Combines up, mowers down and tractors steady, says AEA
British farmers spent £1.8bn on farm equipment in 2014, a drop of 5% on the previous year (£1.9bn), says the Agricultural Engineers Association (AEA).
A total of 12,433 tractors over 50hp were registered last year, just 65 units down on the 12,498 sales in the previous year. However, the average power of each tractor continues to move upward and hit 155.1hp last year, so the actual total horsepower sold rose 2.4%.
See also: What farmers bought in 2012
Combine sales in the 2014 season (September 2013 to August 2014) reached 800 units, up by 4% on the previous season. However, the opening months of the current season (from September 2014 to now) have proved much weaker than a year earlier.
For that reason, the value of sales on a 2014 calendar year base is expected to be 5-10% lower than in 2013.
Self-propelled forage harvester (SPFH) sales hit 160 units in the seasonal year – a 7% increase on last year’s sales. Grass growth was strong and the fodder crop was sizeable, so demand for related equipment held up well, says the AEA. Meanwhile, the increase in acreage of maize grown for on-farm anaerobic digesters, now past the 60 mark, has also provided a stimulus for SPFH sales.

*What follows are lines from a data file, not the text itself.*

Relaxed structures from a DFT study of interstitial H in amorphous In-Ga-Zn oxide (In:Ga:Zn = 3:1:2)

They can include metastable forms and reference structures, such as a clean host or a free molecule. Learned potentials proposed many of the starting structures, and made any amorphous part.

A periodic cell (Ga12HIn36O96Zn24, charge -1), relaxed in r2SCAN:
169
Lattice="12.8884 0 0 0 12.8884 0 0 0 12.8884" pbc="T T T"
In 10.503 2.2 0.007
O 3.317 5.823 0.037
Zn 3.572 1.2 0.063
In 9.165 5.368 0.059
O 9.881 10.407 0.123
O 9.126 0.308 0.254
O 10.657 7.128 0.282
O 4.389 2.901 0.525
In 6.53 3.092 0.59
In 0.985 12.102 0.645
O 8.61 2.793 0.826
O 12.74 10.089 0.77
O 0.51 7.295 1.09
O 4.822 10.439 1.132
O 2.041 1.09 1.203
O 7.999 7.605 1.349
O 0.326 4.566 1.407
In 6.444 9.111 1.42
Ga 5.702 12.255 1.428
Zn 11.163 10.98 1.465
In 0.304 2.417 1.55
O 5.039 7.425 1.63
O 7.409 11.422 1.569
Zn 6.496 6.064 1.666
In 1.439 9.069 1.716
Ga 8.421 1.212 1.794
In 11.79 6.139 1.898
O 6.566 1.135 1.998
O 9.812 5.276 2.088
O 12.432 12.575 2.077
O 11.143 2.327 2.199
O 2.131 11.069 2.208
O 6.048 4.26 2.318
Zn 4.216 3.628 2.402
O 3.046 5.062 2.774
O 4.602 12.451 2.94
Zn 2.917 1.006 2.957
O 9.184 0.408 3.219
In 9.037 7.016 3.2
O 11.047 7.602 3.243
In 4.028 10.398 3.194
O 10.452 10.981 3.243
O 2.805 8.575 3.252
Zn 11.11 0.642 3.425
O 1.141 2.501 3.445
O 6.137 9.755 3.384
In 8.391 11.089 3.44
O 8.331 3.107 3.627
In 10.283 3.785 3.635
In 3.829 6.745 3.592
O 0.16 9.68 3.645
In 1.268 4.61 3.721
O 7.08 6.425 3.682
In 0.688 11.705 3.728
O 4.181 2.238 3.82
O 12.094 4.955 3.861
In 5.781 0.838 4.082
O 8.757 9.015 4.202
In 6.879 4.322 4.337
In 11.002 9.397 4.426
O 2.213 0.082 4.487
O 1.689 6.526 4.7
Zn 8.504 1.497 4.792
In 6.722 8.368 4.782
O 7.386 12.3 4.777
O 12.372 0.144 4.909
O 9.706 5.714 5.002
Zn 11.525 6.426 4.953
In 1.317 8.629 5.004
O 10.314 2.128 5.141
O 5.013 4.722 5.141
O 4.763 7.481 5.299
O 3.728 10.362 5.262
In 0.986 1.807 5.416
O 6.717 2.081 5.535
Zn 3.789 3.277 5.529
O 1.946 3.876 5.68
O 12.064 8.039 5.781
O 1.123 10.625 6.164
In 3.034 12.051 6.216
O 5.228 12.773 6.237
O 7.198 7.21 6.42
Zn 4.094 8.903 6.449
O 6.584 9.814 6.405
Ga 6.696 11.606 6.355
O 10.827 10.478 6.469
Zn 8.804 6.142 6.617
O 12.523 2.838 6.739
O 7.446 4.621 6.714
In 2.044 5.895 6.671
In 5.614 5.841 6.816
In 12.582 12.085 6.827
Ga 10.814 2.184 6.877
O 2.203 8.11 6.866
O 1.485 0.537 7.031
Ga 5.693 1.558 7.011
O 3.988 2.151 7.138
Zn 10.889 8.564 7.264
Zn 9.677 11.718 7.389
O 11.004 0.469 7.646
O 3.773 5.597 7.743
O 7.833 12.127 7.713
O 9.668 3.062 7.998
O 0.547 5.432 8.043
O 9.314 7.623 8.023
In 7.068 8.496 8.032
In 1.066 9.462 8.005
Ga 7.898 3.569 8.13
Ga 0.376 3.61 8.226
O 4.758 8.982 8.303
O 3.5 11.925 8.265
O 6.58 2.276 8.488
O 12.264 8.395 8.644
In 2.809 1.135 8.682
O 12.882 11.211 8.719
O 6.159 6.652 8.865
O 2.001 3.182 9.051
Ga 3.981 10.431 9.176
Zn 4.326 7.278 9.261
Zn 12.641 6.546 9.43
O 10.01 11.495 9.395
Zn 3.034 4.824 9.457
O 10.861 5.745 9.502
Zn 8.041 11.333 9.537
O 12.148 2.878 9.567
O 2.338 9.746 9.639
O 7.553 9.5 9.686
In 11.245 0.438 9.772
O 8.07 4.382 9.769
Ga 9.714 7.116 9.802
In 11.444 10.077 9.855
O 1.249 0.583 9.993
In 10.22 3.815 10.012
O 4.445 1.168 10.117
Ga 5.63 2.575 10.113
O 2.791 6.671 10.103
O 4.894 4.263 10.429
Zn 1.231 11.483 10.399
In 6.65 5.746 10.736
O 9.908 1.743 10.752
O 10.422 8.541 10.811
O 4.86 10.709 10.767
In 0.805 2.345 10.941
Zn 1.879 8.252 10.902
Zn 6.192 9.244 11.012
Zn 5.495 12.605 10.977
O 0.19 9.756 11.068
H 11.97 12.433 11.11
O 8.511 6.775 11.202
O 7.487 12.202 11.192
O 0.359 6.88 11.265
Zn 8.23 1.12 11.412
O 6.689 2.204 11.549
O 5.404 7.523 11.489
O 1.882 3.813 11.823
O 2.27 11.836 12.015
O 10.55 4.148 12.074
Zn 3.798 4.174 12.09
In 12.186 8.38 12.383
In 9.07 8.464 12.525
O 7.359 9.708 12.49
Zn 3.677 10.622 12.462
O 12.527 1.702 12.59
In 1.271 5.629 12.722
O 2.806 8.749 12.7
O 7.045 5.109 12.78
Ga 4.129 7.417 12.84

Sn 7.163 0.916 9.634
Sn 9.784 2.749 9.634
Sn 12.405 4.582 9.634
Sn 3.317 6.415 9.634
Sn 5.939 8.248 9.634
Sn 8.56 10.081 9.634
O 9.226 0.756 9.745
O 5.099 1.077 9.744
O 11.848 2.589 9.745
O 7.72 2.91 9.744
O 2.76 4.421 9.745
O 10.341 4.743 9.744
O 5.381 6.254 9.745
O 12.962 6.576 9.744
O 8.002 8.087 9.745
O 3.875 8.409 9.744
O 10.623 9.92 9.745
O 6.496 10.242 9.744
Sn 1.308 0.916 9.898
Sn 3.929 2.749 9.898
Sn 6.551 4.582 9.898
Sn 9.172 6.415 9.898
Sn 11.793 8.248 9.898
Sn 14.414 10.081 9.898
O 11.706 0 11.166
O 2.619 1.833 11.166
O 5.24 3.666 11.166
O 7.861 5.498 11.166
O 10.482 7.331 11.166
O 13.104 9.164 11.166
O 7.135 0.909 11.727
O 9.777 2.759 11.714
O 12.397 4.591 11.72
O 3.324 6.406 11.714
O 5.968 8.255 11.723
O 8.566 10.071 11.748
Sn 8.465 1.825 12.966
Sn 11.093 3.664 12.986
Sn 2.009 5.499 12.989
Sn 4.634 7.337 12.962
O 9.641 0.16 13.127
O 4.675 1.675 13.149
O 12.259 1.996 13.13
O 3.172 3.828 13.126
O 12.555 7.171 13.121
O 3.461 9.005 13.128
Sn 7.266 9.178 13.051
O 11.05 9.324 13.142
Sn 9.854 10.985 13.058
Sn 11.704 0.001 13.248
O 7.303 3.512 13.151
Sn 5.233 3.661 13.228
O 9.918 5.337 13.16
Sn 7.86 5.494 13.238
O 5.805 5.656 13.155
Sn 10.493 7.338 13.22
O 8.422 7.475 13.183
O 6.074 10.841 13.152
Sn 2.614 1.832 13.256
Sn 13.11 9.166 13.252
O 7.18 0.947 14.325
O 9.777 2.748 14.318
O 12.4 4.586 14.333
O 3.326 6.414 14.325
O 5.917 8.226 14.31
O 8.564 10.069 14.427
O 5.208 3.681 15.241
O 10.548 7.321 15.224
O 11.671 0.025 15.263
O 2.586 1.874 15.269
O 7.87 5.451 15.306
O 13.138 9.146 15.269
Sn 7.156 0.929 16.31
Sn 9.792 2.738 16.298
Sn 12.405 4.585 16.318
Sn 3.311 6.414 16.31
Sn 5.918 8.266 16.285
O 5.162 1.072 16.52
O 7.919 8.056 16.516
O 10.642 9.988 16.488
Sn 8.563 10.074 16.533
O 6.487 10.177 16.48
O 9.176 0.825 16.608
O 11.804 2.659 16.617
O 7.769 2.895 16.619
O 2.725 4.48 16.607
Sn 6.494 4.552 16.622
O 10.354 4.695 16.59
O 5.356 6.306 16.613
Sn 9.227 6.458 16.553
O 12.991 6.522 16.612
O 3.904 8.34 16.605
Sn 1.311 0.9 16.713
Sn 3.921 2.727 16.727
Sn 11.803 8.285 16.73
Sn 14.412 10.087 16.719
O 10.446 7.33 17.833
O 11.694 0.012 17.881
O 2.606 1.829 17.884
O 5.239 3.696 17.87
O 7.886 5.515 17.911
O 13.122 9.164 17.9
F 8.542 9.984 18.451
Cl 7.446 6.613 19.302
F 6.78 5.307 19.986
F 6.978 7.487 20.691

However, some machine types saw a small decline in unit deliveries in 2014. These mainly involved grassland equipment including mowers and fertiliser spreaders, although baler sales were slack. Sprayer units, however, showed a recovery from the poor volumes seen in 2013.
The first part of the year was stronger both for farming and for equipment suppliers. For the dairy sector, in particular, returns were initially very good but deteriorated sharply in the second part of the year. The year was one of almost universally falling commodity prices only partly offset by good crop yields and lower input prices.
Short-term conditions in farming don’t encourage great optimism, says the AEA, although grain prices have climbed somewhat from their post-harvest lows. But these are early days and, as always, the weather will have a strong influence.